There's no benefit from this unless we have a good search system.
(Now that I do this on an example, I see that this algorithm would probably have to be tweaked to deal with subcatgories of [[Category:Categories by topic]], but that's not too bad.)
I suspect there are more corner cases than we imagine.
Absolutely. See http://en.wiktionary.org/wiki/Wiktionary:Semantic_relations , and this could be taken even further.
For instance, how do you connect the districts of Paris to the category Paris? What is a subset of the parent attribute "Paris": "Districts of Paris", or "Quartier Latin", or neither? Does it bother you if the article on a French district is now in a subcategory of "Capitals in Europe"?
[[Category:Paris]] is a theme, not an attribute, so [[Category:Paris]] should not be a subcategory of [[Category:Capitals in Europe]].
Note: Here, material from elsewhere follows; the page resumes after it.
DFT results

When the aqueous equilibrium [MnF2(H2O)4] + F⁻ ⇌ [MnF3(H2O)3]⁻ + H2O is calculated with r2SCAN-D4/SMD//B3LYP-D4 with no outer waters (remark: the same calculation in ωB97M-V/SMD missed its lab check; the method's mean absolute error on like measurements is 8.8 log units), the log10 of the binding constant at 25 °C is 10.0. We ran r2SCAN-D4//ωB97X-D3(BJ) on the reaction AlCl(NiPr2)(g) + e⁻ → AlCl⁺(g) + NiPr2(g) + 2e⁻ (remark: not checked against measurements) and found that its thermochemical threshold energy at 0 K is 10.92 eV. We ran HSE06 (partly with r2SCAN force constants) + T-matrix and Boltzmann transport on zinc incorporated on the boron sublattice in cubic BN (charge -1, defect conc. 1E20 cm-3, w/o free-carrier scattering) (remark: the same calculation in r2SCAN missed its lab check on dopants that give free carriers; the defect's scattering is probably a little low) and found that its lattice thermal conductivity at 200 K is 559 W/(m K), its lattice thermal conductivity at 400 K is 327 W/(m K) and its lattice thermal conductivity at 600 K is 278 W/(m K). When the etch step (*O)2SiF2 + CF2(g) → (*O)SiF2-CF2-*O (CF2 inserting into the Si-O back bond) on amorphous SiO2 surface with 4.1 fluorine atoms per square nanometer (site with one Si having initial d(Si–F) = 1.56, 1.58 Å and d(Si–O) = 1.60, 1.61 Å, breaking the 1.61 Å bond, cell area 1.45 nm²) is calculated with transition-state theory on HSE06-D3(BJ)//r2SCAN+rVV10 with a ωB97M-V cluster correction (remark: r2SCAN+rVV10 missed its lab check on barriers; one patch of a glass that a learned potential made; one site of one small amorphous model; the surface is metastable, as it has a lower form), the log10 of the rate of crossing the barrier in s⁻¹ (from the gas at 1 Torr, per free site, 25 °C) is -10.1, the log10 of the rate of crossing the barrier in s⁻¹ (from the gas at 1 Torr, per free site, 250 °C) is -5.4, the log10 of the rate of crossing the barrier in s⁻¹ (from the gas at 1 Torr, per free site, 600 °C) is -2.8, the log10 of the rate constant of crossing the barrier in s⁻¹ (from the adsorbed state, 25 °C) is -2.1 and the log10 of the rate constant of crossing the barrier in s⁻¹ (from the adsorbed state, 250 °C) is 3.5. We ran CCSD(T)//ωB97X-D3(BJ) on gaseous SnClI (name: chloroiodotin) (remark: not checked against measurements; probably a little low, as the bonds to iodine come out too short) and found that its vertical electron affinity is 1.50 eV and its anion vertical detachment energy is 1.83 eV. When TiO2 in the anatase structure with Ti-site substitution of 1 Sn per 8 f.u. ((101) film at -2% biaxial strain, space group Cm, the ideal anatase cell's axes) is calculated with DFT (LDA) (remark: not checked against measurements; includes local shifts around the defects), the mean polar displacement of Ti along a is 0.015 Å, the mean polar displacement of Ti along b is 0.000 Å, the mean polar displacement of Ti along c is 0.002 Å and the ionic polarization from formal charges is 1.1 μC/cm². When Ti-site Si in amorphous TiN (sample mean, one value per site) is calculated with PBEsol on r2SCAN geometries (remark: not checked against measurements; a learned potential made the glass; sites were chosen for an easy hop of the host's atom), the binding energy to a neighbouring Ti vacancy (positive if they attract) is 0.38 eV, the barrier to hop into a neighbouring Ti vacancy is 0.95 eV and the activation energy of the vacancy hop relative to Ti's own (barrier difference less binding) is -0.83 eV. We ran HSE06 ΔSCF on an O atom (bonded to 1 H at 0.97 Å and 1 Si at 1.60 Å with an angle of 125°; bonded to the added H; 1.2 Å into the amorphous SiO2 from the interface at the C face (000-1) of 4H-SiC) at interstitial H (charge 0; spin moment 1 μB; 1.0 Å into the amorphous SiO2 from the interface at the C face (000-1) of 4H-SiC) in a stack of nitrided 4H-SiC/SiO2 stack with (0001) and (000-1) interfaces (remark: atoms' shifts narrowly missed their lab check; one small model of the interface; the mean of any spin-split line; the H stays a proton, with its electrons on the stack's own atoms) and found that its core-level O 1s binding-energy shift (relative to the same atom without the defect) is -0.01 eV. When MeOH adsorbed on bare α-Al2O3(0001) (0.73 intact molecules per nm²) is calculated with RPA@PBEsol//r2SCAN+rVV10, the adsorption energy (negative if bound) is -1.49 eV. We ran r2SCAN + spin-orbit coupling on LiAg (I4_1/amd) (r²SCAN geometry) (remark: the lattice has imaginary phonons at 295 K in one or more functionals) and found that its ballistic conductance per area (across the (001) plane) is 0.711 ×10¹⁵ S/m², its ballistic conductance per area (across the (100) plane) is 0.668 ×10¹⁵ S/m², its ballistic conductance per area (across the (110) plane) is 0.715 ×10¹⁵ S/m², its ballistic conductance per area (across the (101) plane) is 0.698 ×10¹⁵ S/m² and its ballistic conductance per area (across the (111) plane) is 0.685 ×10¹⁵ S/m². We ran RPBE//rev-vdW-DF2 on the dissociation of adsorbed CH3NCH2 into adsorbed CH3NCH and H on Mo/Si-terminated tetragonal MoSi2(110) and found that its activation barrier from the adsorbed reactant is 0.63 eV and its energy of the transition state relative to the gas-phase reactant is -0.39 eV. We ran LAK on r2SCAN geometries on an O atom (bonded to 3 In; 2.72 Å from the defect) at an O vacancy (charge +2; the missing O was bonded to 2 In and 1 Zn; nearest metals In at 2.3 Å, In at 2.4 Å, Zn at 2.8 Å, In at 2.8 Å and In at 3.1 Å) in amorphous In-Ga-Zn-O (In:Ga:Zn = 2:1:2) (remark: such values missed their lab check; a learned potential made the glass) and found that its quadrupole coupling C_Q of ¹⁷O is 5.44 MHz.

One problem I'm seeing here is that your proposal focuses on one single type of hierarchies. Paris, France, Europe are now all themes. So if I ask for an intersection of categories "Bridges" and "France", the results include bridges that for any reason are related to the "France" theme. There is no way to ask for Bridges in France, or Paris.
One solution would be to create "is part of" or "is in" categories in addition to the "is a" categories. Then you can have a hierarchy with "Pont du Gard" -> "France" -> "Europe", or "cylinder" -> "engine" -> "car".
We'd have two indepent types of categories, plus a third, the catch-all "theme".
That still doesn't disambiguate "cylinder" -> "geometric solid", or "engine" -> "aircraft", or "engine" -> "railway"
Ec